Activity:
Using the page on the date class, answer these short questions.
(a) Which class was the date class created to replace?
(b) What does str(dateutil.parser.parse("13/1/2000").date()) give?
(c) In which location is the start.sh script stored?

Page text:
□ □ □
Class storing date (year, month and day). It includes attributes day, month and year. it was created to replace datetime.date in situlations when only a year is known. In this case the unknown details are replaced by value zero (e.g. 1881-00-00)

11.2 Properties

11.3 Supported formats

11.3.1 Date

Month and year only:

Year only:

11.3.2 Interval

11.4 Problems

When using dateutil.parser:

 str(dateutil.parser.parse("Jul 18 '30").date()) -> '2030-07-18' # automatically adds the current first two digits - considered as correct
 str(dateutil.parser.parse("Jul 18 30").date()) -> '2030-07-18' # what if the year is 30?
 str(dateutil.parser.parse("0030-01-01").date()) -> '2001-01-30' # looks like that dateutil.parser does not take year less than hundred
 str(dateutil.parser.parse("0099-01-01").date()) -> '1999-01-01' # will not always add the current first two digits, but the closest ones
 str(dateutil.parser.parse("Jul 18 '62").date()) -> '2062-07-18' # because it is year 2013
 str(dateutil.parser.parse("Jul 18 '63").date()) -> '1963-07-18' # because it is year 2013
 str(dateutil.parser.parse("0100-01-01").date()) -> '0100-01-01' # correct
 
 If I get DD/MM/YYYY, then dateutil.parser takes this date as MM/DD/YYYY if DD < 13 otherwise as DD/MM/YYYY
 str(dateutil.parser.parse("10/1/2000").date()) -> '2000-10-01'
 str(dateutil.parser.parse("13/1/2000").date()) -> '2000-01-13'
        

11.5 Statistical information

During scanning 45,764,556 words 561,744 etries were found (of which 177,336 were intervals) in 11m 17.836s, thus speed of 67,515.6764 words per second.


12 Testing the start.sh script

The task was to create a test set for the start.sh script stored in secapi/NER.
□ □ □
Stored data:
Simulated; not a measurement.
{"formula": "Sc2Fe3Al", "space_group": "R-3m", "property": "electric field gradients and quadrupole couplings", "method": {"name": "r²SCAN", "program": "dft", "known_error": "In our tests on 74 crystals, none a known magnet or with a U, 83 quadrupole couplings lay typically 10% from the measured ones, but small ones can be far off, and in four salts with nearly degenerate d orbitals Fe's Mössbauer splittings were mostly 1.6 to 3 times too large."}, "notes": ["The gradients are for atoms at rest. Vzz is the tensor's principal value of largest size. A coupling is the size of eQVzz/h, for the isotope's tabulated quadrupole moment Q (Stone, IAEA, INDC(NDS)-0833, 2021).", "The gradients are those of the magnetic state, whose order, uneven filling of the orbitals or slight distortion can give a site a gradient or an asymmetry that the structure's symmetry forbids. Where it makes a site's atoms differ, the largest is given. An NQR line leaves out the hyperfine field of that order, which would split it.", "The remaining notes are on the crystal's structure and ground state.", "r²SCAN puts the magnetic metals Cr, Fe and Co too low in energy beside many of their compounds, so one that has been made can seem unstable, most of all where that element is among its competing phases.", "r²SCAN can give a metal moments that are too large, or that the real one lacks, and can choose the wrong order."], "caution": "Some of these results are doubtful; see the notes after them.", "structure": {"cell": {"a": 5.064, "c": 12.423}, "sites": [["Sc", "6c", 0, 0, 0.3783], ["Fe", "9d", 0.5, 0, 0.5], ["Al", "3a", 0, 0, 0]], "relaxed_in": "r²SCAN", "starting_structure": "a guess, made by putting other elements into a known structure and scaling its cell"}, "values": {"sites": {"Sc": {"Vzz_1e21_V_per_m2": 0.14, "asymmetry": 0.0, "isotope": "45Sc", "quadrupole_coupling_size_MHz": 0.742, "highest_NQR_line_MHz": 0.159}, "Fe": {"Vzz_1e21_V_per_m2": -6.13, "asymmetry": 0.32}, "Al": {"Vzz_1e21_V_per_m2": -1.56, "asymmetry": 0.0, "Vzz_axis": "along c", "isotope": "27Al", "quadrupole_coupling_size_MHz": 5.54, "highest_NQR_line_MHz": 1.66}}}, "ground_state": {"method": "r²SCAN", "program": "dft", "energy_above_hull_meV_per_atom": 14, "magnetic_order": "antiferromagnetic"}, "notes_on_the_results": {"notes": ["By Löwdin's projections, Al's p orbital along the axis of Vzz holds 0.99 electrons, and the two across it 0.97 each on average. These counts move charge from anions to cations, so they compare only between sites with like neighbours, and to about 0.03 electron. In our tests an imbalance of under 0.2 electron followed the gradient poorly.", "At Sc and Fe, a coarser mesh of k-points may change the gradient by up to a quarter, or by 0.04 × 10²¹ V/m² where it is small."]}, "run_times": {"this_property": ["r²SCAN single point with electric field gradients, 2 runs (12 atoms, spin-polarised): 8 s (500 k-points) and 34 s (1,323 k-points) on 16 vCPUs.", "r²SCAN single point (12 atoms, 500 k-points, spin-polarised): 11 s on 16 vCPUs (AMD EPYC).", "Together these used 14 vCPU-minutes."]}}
□ □ □
Solution:
(a) datetime.date
(b) '2000-01-13'
(c) secapi/NER